Being the Ricardos
"The comedy was scripted. The crisis was real."

The internet has a very specific, very loud way of telling you that you’ve made a mistake before you’ve even finished making it. When the first production stills of Being the Ricardos leaked, showing Nicole Kidman as Lucille Ball, the collective groan from social media was audible enough to rattle windows. "She doesn't look like her!" "Where is the slapstick?" It was a classic 2021 moment—a film being litigated in the court of public opinion based on a wig and a prosthetic nose before a single frame of film had actually been streamed.
But Aaron Sorkin, who wrote and directed this Amazon Studios prestige piece, isn't interested in a "Best of Lucy" highlight reel. He isn't trying to recreate the chocolate factory or the grape stomping. Instead, he treats the 1950s sitcom world like a high-stakes war room. I watched this on a Tuesday night while aggressively scrubbing a stubborn red wine stain out of my rug, and the frantic, "everything-is-on-fire" energy of the film felt like the perfect companion to my domestic failure.
The Pressure Cooker of 1952
The film funnels three massive, life-altering crises into a single production week of I Love Lucy. Lucy is accused of being a Communist (the ultimate career-killer in the HUAC era), she’s pregnant (a "vulgarity" the network won't allow on screen), and her husband, Javier Bardem’s Desi Arnaz, is being splashed across the tabloids for alleged infidelity. It’s a narrative squeeze play that allows Sorkin to do what he does best: people in rooms talking very fast about very important things.
Nicole Kidman doesn't give us a Lucy impersonation; she gives us a portrait of a CEO who happens to wear polka dots. This Lucy is a tactical genius, a woman who understands the physics of a joke better than the writers who wrote it. She is sharp, occasionally cold, and writes her own legend with the precision of a diamond cutter. Watching her dismantle a scene’s blocking because a prop is two inches off is where the movie finds its heartbeat. It’s about the labor of genius, not the result.
Casting Against the Grain
Let’s address the elephant in the room: Javier Bardem. Physically, he has about as much in common with Desi Arnaz as I do with a professional ballerina. He’s too big, too rugged, and lacks that specific, boyish "Desi" spark. And yet, by the second act, I stopped caring. Bardem captures the formidable intellect of Arnaz—the man who basically invented the multi-cam sitcom and the rerun. The chemistry between him and Kidman isn't the "aw-shucks" sweetness of the Ricardos; it’s the complicated, ego-driven magnetism of two titans who are the only people on earth who truly understand each other.

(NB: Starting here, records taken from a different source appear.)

Si 4.229 3.152 9.551
Co -1.01 5.159 9.668
Co -1.015 9.481 9.737
Co 3.376 9.488 9.733
Si 4.237 7.372 9.759
Co 7.764 0.79 9.909
Si -0.157 11.706 9.859
Si -0.135 7.347 9.957
Si -0.164 3.036 10.194
Si 4.225 11.715 10.16
Si 1.241 5.146 10.347
Si 5.371 5.171 10.344
Co 2.203 3.079 10.433
Co 6.321 3.158 10.476
Co -2.332 7.179 10.515
Co 2.111 7.263 10.507
Si 1.211 9.476 10.527
Si 1.245 0.916 10.555
Si -3.157 9.414 10.559
Co 2.006 11.629 10.598
Co -2.282 11.704 10.616
Cl 4.621 1.005 11.124
Ti 2.906 5.349 12.421
Ti 4.353 2.839 12.521
Ti -0.041 5.407 12.5
Ti 4.369 8.023 12.466
Ti -1.5 8.065 12.528
Ti -0.005 10.622 12.523
Ti -4.387 13.147 12.538
Ti 2.895 0.095 12.554
Ti 1.413 2.711 12.599
Ti 7.309 2.703 12.595
Ti 1.451 8.018 12.64
Ti 2.917 10.56 12.554
Ti 1.534 13.105 12.621
Ti 5.891 5.407 12.671
Ti -2.941 10.658 12.707
N -0.013 1.79 13.729
N 2.922 1.848 13.692
N 5.83 1.841 13.705
N -1.447 4.449 13.697
N 1.444 4.504 13.667
N 4.379 4.527 13.688
N -0.027 7.121 13.692
N 2.919 7.112 13.699
N 5.829 7.169 13.715
N -1.471 9.768 13.74
N -0.003 12.362 13.718
N 4.369 9.719 13.768
N 1.455 9.758 13.768
N 2.943 12.302 13.778
N -2.934 12.383 13.786
Ti 7.301 0.95 14.933
Ti 1.455 0.962 14.942
Ti 4.386 0.97 14.932
Ti -0.02 3.604 14.918
Ti 2.926 3.615 14.877
Ti 5.834 3.581 14.905
Ti -1.465 6.223 14.914
Ti 1.455 6.213 14.876
Ti 4.354 6.223 14.887
Ti -2.93 8.848 14.95
Ti -0.02 8.861 14.942
Ti 2.918 8.845 14.95
Ti -1.439 11.489 14.96
Ti 1.444 11.456 14.954
Ti 4.363 11.487 14.994
N 2.913 5.348 16.137
N -0.008 5.353 16.15
N -0.006 0.08 16.2
N 1.463 2.718 16.156
N 4.373 2.71 16.152
N 7.29 2.71 16.158
N 5.83 5.351 16.156
N -1.472 7.97 16.188
N 1.444 7.975 16.189
N 4.371 7.971 16.185
N -2.92 10.595 16.223
N -0.009 10.592 16.224
N 2.909 10.581 16.215
N -1.453 13.223 16.196
N 1.447 13.216 16.204
Ti 0.005 1.826 17.4
Ti 2.917 1.832 17.418
Ti 5.825 1.817 17.418
Ti 1.44 4.448 17.358
Ti 4.393 4.445 17.403
Ti -1.48 4.473 17.405
Ti -0.003 7.09 17.419
Ti 2.904 7.094 17.42
Ti 5.818 7.082 17.43
Ti -2.93 12.329 17.434
Ti -1.465 9.727 17.484
Ti 1.437 9.722 17.485
Ti 4.375 9.711 17.47
Ti 0.006 12.333 17.501
Ti 2.906 12.359 17.468

A periodic cell (ClCo72N45Si71Ti60), relaxed in r2SCAN with the first 54 atoms held:
249
Lattice="8.7644 0 0 -4.3822 13.1466 0 -0.7296 0.1152 23.0593" pbc="T T T"
N 1.45 0.997 18.618
N 7.294 0.954 18.637
N 2.917 3.534 18.581
N 0.014 3.611 18.566
N 5.823 3.569 18.634
N -1.472 6.168 18.585
N 1.44 6.208 18.599
N 4.365 6.162 18.616
N 4.38 0.949 18.683
N -2.945 8.817 18.679
N -0.006 8.824 18.674
N 2.901 8.774 18.662
N -1.475 11.44 18.699
N -4.361 11.509 18.673
N 1.457 11.472 18.734
Ti 2.895 5.268 19.647
Ti -1.435 2.768 19.661
Ti -1.472 7.897 19.737
Ti 2.973 10.552 19.706
Ti 0.004 0.122 19.779
Ti 2.877 0.099 19.753
Ti 4.371 2.693 19.843
Ti 1.453 2.789 19.82
Ti 5.835 5.296 19.815
Ti -0.015 5.352 19.8
Ti 4.337 7.865 19.83
Ti -2.953 10.542 19.849
Ti 1.444 7.903 19.906
Ti -0.01 10.596 19.942
Ti 1.472 13.241 19.915
Co -0.924 4.048 21.729
Co 3.558 4.154 21.725
Si 2.731 1.835 21.796
Si -1.687 6.347 21.818
Si 2.69 6.474 21.803
Si 6.923 1.785 21.872
Co -0.784 8.612 21.863
Co 3.519 8.699 21.856
Co -0.718 12.825 21.891
Co 3.406 12.785 21.879
Si -1.666 10.73 22
Si 2.469 10.727 22.034
Si 1.313 4.169 22.196
Si -3.056 12.839 22.184
Si 5.69 4.057 22.405
Si -3.041 8.518 22.393
Co 0.435 1.923 22.494
Co 0.453 6.366 22.608
Co 4.849 6.366 22.59
Si 1.326 8.508 22.609
Co 4.795 1.92 22.721
Co -3.926 10.729 22.677
Si 1.307 12.811 22.71
Co 0.402 10.696 22.89
Co -1.032 5.247 0.845
Co 3.332 5.254 0.804
Co 3.31 0.831 0.852
Co 7.762 0.872 0.942
Si -0.132 3.097 0.878
Si 4.188 3.12 0.888
Si -0.159 7.488 0.949
Si 4.247 7.507 0.934
Co -1.061 9.604 0.973
Co 3.352 9.641 1.013
Si 4.252 11.86 1.02
Si -0.196 11.877 1.05
Si 1.209 0.903 1.692
Si 1.212 5.276 1.671
Si 5.586 5.284 1.668
Si 5.573 0.914 1.776
Co 2.078 3.036 1.758
Co 6.48 3.047 1.78
Co -2.3 7.424 1.807
Co 2.094 7.42 1.812
Si -3.178 9.668 1.769
Si 1.204 9.653 1.86
Co -2.308 11.808 1.868
Co 2.092 11.814 1.902
Co -0.112 3.966 3.037
Co 4.264 3.968 3.03
Si 3.378 1.728 3.109
Si 7.781 1.736 3.134
Si -0.986 6.093 3.104
Si 3.402 6.098 3.097
Co -0.122 8.325 3.116
Co 4.273 8.338 3.108
Co -0.121 12.74 3.136
Co 4.275 12.743 3.129
Si -0.997 10.481 3.192
Si 3.406 10.492 3.207
Si 2.019 3.911 3.898
Si 6.408 3.915 3.91
Co 1.153 1.767 3.989
Co 5.53 1.769 3.996
Co 1.15 6.148 3.973
Co 5.534 6.145 3.968
Si -2.352 8.286 3.963
Si 2.034 8.281 3.973
Co -3.225 10.527 4.049
Si -2.371 12.67 3.982
Si 2.022 12.672 4.002
Co 1.15 10.526 4.057
Co 3.337 5.225 5.232
Co 3.335 0.835 5.265
Co 7.73 0.85 5.279
Si -0.176 3.088 5.299
Si 4.207 3.084 5.275
Co -1.036 5.228 5.25
Si -0.161 7.461 5.345
Si 4.231 7.469 5.328
Co -1.04 9.603 5.322
Co 3.347 9.604 5.322
Si -0.173 11.834 5.372
Si 4.215 11.845 5.376
Si 1.175 0.878 6.144
Si 5.594 0.87 6.133
Co 2.06 3.018 6.138
Si 1.191 5.277 6.107
Si 5.599 5.272 6.093
Co 6.464 3.026 6.163
Co -2.296 7.425 6.194
Co 2.075 7.422 6.192
Si -3.17 9.657 6.194
Si 1.21 9.655 6.196
Co -2.312 11.782 6.244
Co 2.085 11.782 6.24
Si 3.351 1.634 7.435
Co 4.259 3.944 7.387
Co -0.129 3.954 7.428
Si 3.418 6.11 7.45
Co -0.098 8.334 7.496
Co 4.294 8.341 7.486
Co -0.091 12.691 7.486
Co 4.256 12.722 7.504
Si 7.775 1.713 7.581
Si -0.997 6.096 7.573
Si -0.986 10.469 7.615
Si 3.403 10.477 7.627
Si 1.971 3.88 8.228
Co 5.586 1.696 8.307
Si 6.412 3.952 8.297
Co 1.144 6.146 8.335
Co 5.545 6.142 8.268
Co 1.104 1.76 8.405
Si -2.321 8.247 8.38
Si 2.046 8.263 8.364
Co 1.169 10.511 8.445
Si -2.416 12.619 8.379
Si 2.067 12.652 8.403
Co -3.25 10.506 8.492
Si 4.099 2.881 9.407
Co 3.314 5.157 9.477
Co 3.293 0.765 9.588
Co -0.98 5.156 9.715
Co -0.974 9.539 9.749
Si 4.293 7.334 9.8
Co 3.388 9.497 9.764
Co 7.729 0.81 9.857
Si -0.164 11.809 9.93
Si -0.105 7.367 9.987
Si -0.181 3.038 10.118
Si 4.224 11.701 10.188
Co 2.164 2.997 10.418
Co 6.247 3.079 10.436
Si 1.24 5.122 10.379
Si 1.242 0.892 10.544
Si 5.425 0.923 10.456
Co -2.282 7.239 10.526
Co 2.141 7.266 10.521
Si 1.243 9.549 10.543
Si -3.131 9.42 10.554
Co -2.294 11.73 10.624
Co 1.982 11.854 10.621
Cl 4.789 4.593 10.927
Ti 2.91 0.099 12.503
Ti 4.382 2.713 12.456
Ti 2.891 5.339 12.461
Ti -0.033 5.429 12.525
Ti 4.376 8.03 12.473
Ti -1.493 8.077 12.53
Ti -0.004 10.637 12.54
Ti -4.403 13.144 12.535
Ti 1.409 2.697 12.588
Ti 7.302 2.677 12.582
Ti 5.934 5.468 12.594
Ti 1.461 8.035 12.636
Ti 2.903 10.585 12.57
Ti -2.948 10.667 12.705
Ti 1.486 13.181 12.699
N -0.021 1.794 13.723
N 2.91 1.84 13.67
N 5.83 1.841 13.72
N -1.457 4.453 13.68
N 1.445 4.49 13.678
N 4.388 4.48 13.704
N -0.015 7.137 13.7
N 2.925 7.112 13.698
N 5.835 7.175 13.72
N -1.474 9.781 13.743
N -0.019 12.37 13.719
N 4.359 9.732 13.764
N 1.452 9.77 13.782
N 2.927 12.321 13.788
N -2.926 12.401 13.767
Ti 1.446 0.967 14.924
Ti 4.367 0.973 14.941
Ti -0.012 3.61 14.917
Ti 2.92 3.595 14.874
Ti 5.838 3.583 14.888
Ti -1.454 6.232 14.913
Ti 1.463 6.218 14.88
Ti 4.363 6.226 14.884
Ti -2.936 8.864 14.95
Ti -0.022 8.867 14.942
Ti 7.307 0.958 14.956
Ti 2.919 8.848 14.95
Ti -1.443 11.497 14.96
Ti 1.436 11.468 14.964
Ti 4.357 11.495 14.994
N 4.375 2.713 16.148
N 2.919 5.344 16.131
N 5.832 5.349 16.145
N -0.008 5.356 16.148
N -0.006 0.082 16.201
N 2.923 0.08 16.195
N 1.464 2.718 16.152
N 7.29 2.716 16.155
N -1.473 7.973 16.186
N 1.445 7.977 16.19
N 4.371 7.968 16.18
N -2.924 10.599 16.221
N -0.013 10.597 16.227
N 2.908 10.587 16.216
N 1.44 13.222 16.213
Ti 0.008 1.831 17.4
Ti 2.917 1.832 17.417
Ti 5.822 1.819 17.422
Ti 4.394 4.446 17.397
Ti -1.482 4.473 17.404
Ti 1.438 4.451 17.357
Ti -0.001 7.091 17.421
Ti 2.906 7.095 17.423
Ti 5.819 7.083 17.427
Ti -2.933 12.331 17.431
Ti -1.467 9.728 17.484
Ti 1.436 9.724 17.487
Ti 4.375 9.711 17.47
Ti 0.006 12.332 17.507
Ti 2.905 12.36 17.473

The real scene-stealers, however, are the "other" couple. J.K. Simmons as William Frawley and Nina Arianda as Vivian Vance are a masterclass in professional resentment. J.K. Simmons plays Frawley like a man who has seen every bottom a bottle has to offer and still has the best comic timing in the building. His quiet scene with Kidman in a bar late at night is arguably the best moment in the film—a rare instance where the Sorkin machine slows down enough to let a genuine human connection breathe. Nina Arianda is equally brilliant, portraying the quiet heartbreak of a former leading lady forced to play the "frumpy" neighbor while the world watches.
The Streaming Era Biopic
As a product of the contemporary streaming landscape, Being the Ricardos feels tailored for the Amazon Prime audience—it’s polished, star-heavy, and designed to be "important" enough for awards season but accessible enough to watch on an iPad. Sorkin’s direction has become more confident since Molly’s Game, though he still relies heavily on the "Sorkin-talk" to bridge the gap between scenes. Tony Hale and Alia Shawkat, playing the show’s producers and writers, carry the heavy lifting of the expository dialogue, and while it occasionally feels like a staged play, the cinematography by Jeff Cronenweth gives it a rich, golden-hued luster that keeps it cinematic.
The film does occasionally trip over its own cleverness. Sorkin has a habit of making every character sound like they’ve had three shots of espresso and a philosophy degree, which can make the 132-minute runtime feel a bit exhausting. He treats a sitcom writers' room like the situation room in the White House, and while that makes for great drama, it sometimes loses the inherent joy that made I Love Lucy a hit in the first place.
It’s a film that asks us to look at our icons through a 2021 lens—examining the power dynamics, the red-baiting, and the gender politics that the 1950s tried so hard to hide. It’s not a cozy watch, but it’s a fascinating one for anyone who loves the "how the sausage is made" aspect of television history.
Ultimately, Being the Ricardos succeeds because it refuses to be a fan-service parade. It’s a dense, talky, and intensely acted drama that cares more about the mechanics of Lucille Ball’s brain than the slapstick of her show. While the casting remains a point of contention for purists, the performances are strong enough to overcome the lack of physical resemblance. It’s a sharp reminder that behind every "classic" moment was a group of stressed-out, brilliant people terrified that it was all about to fall apart.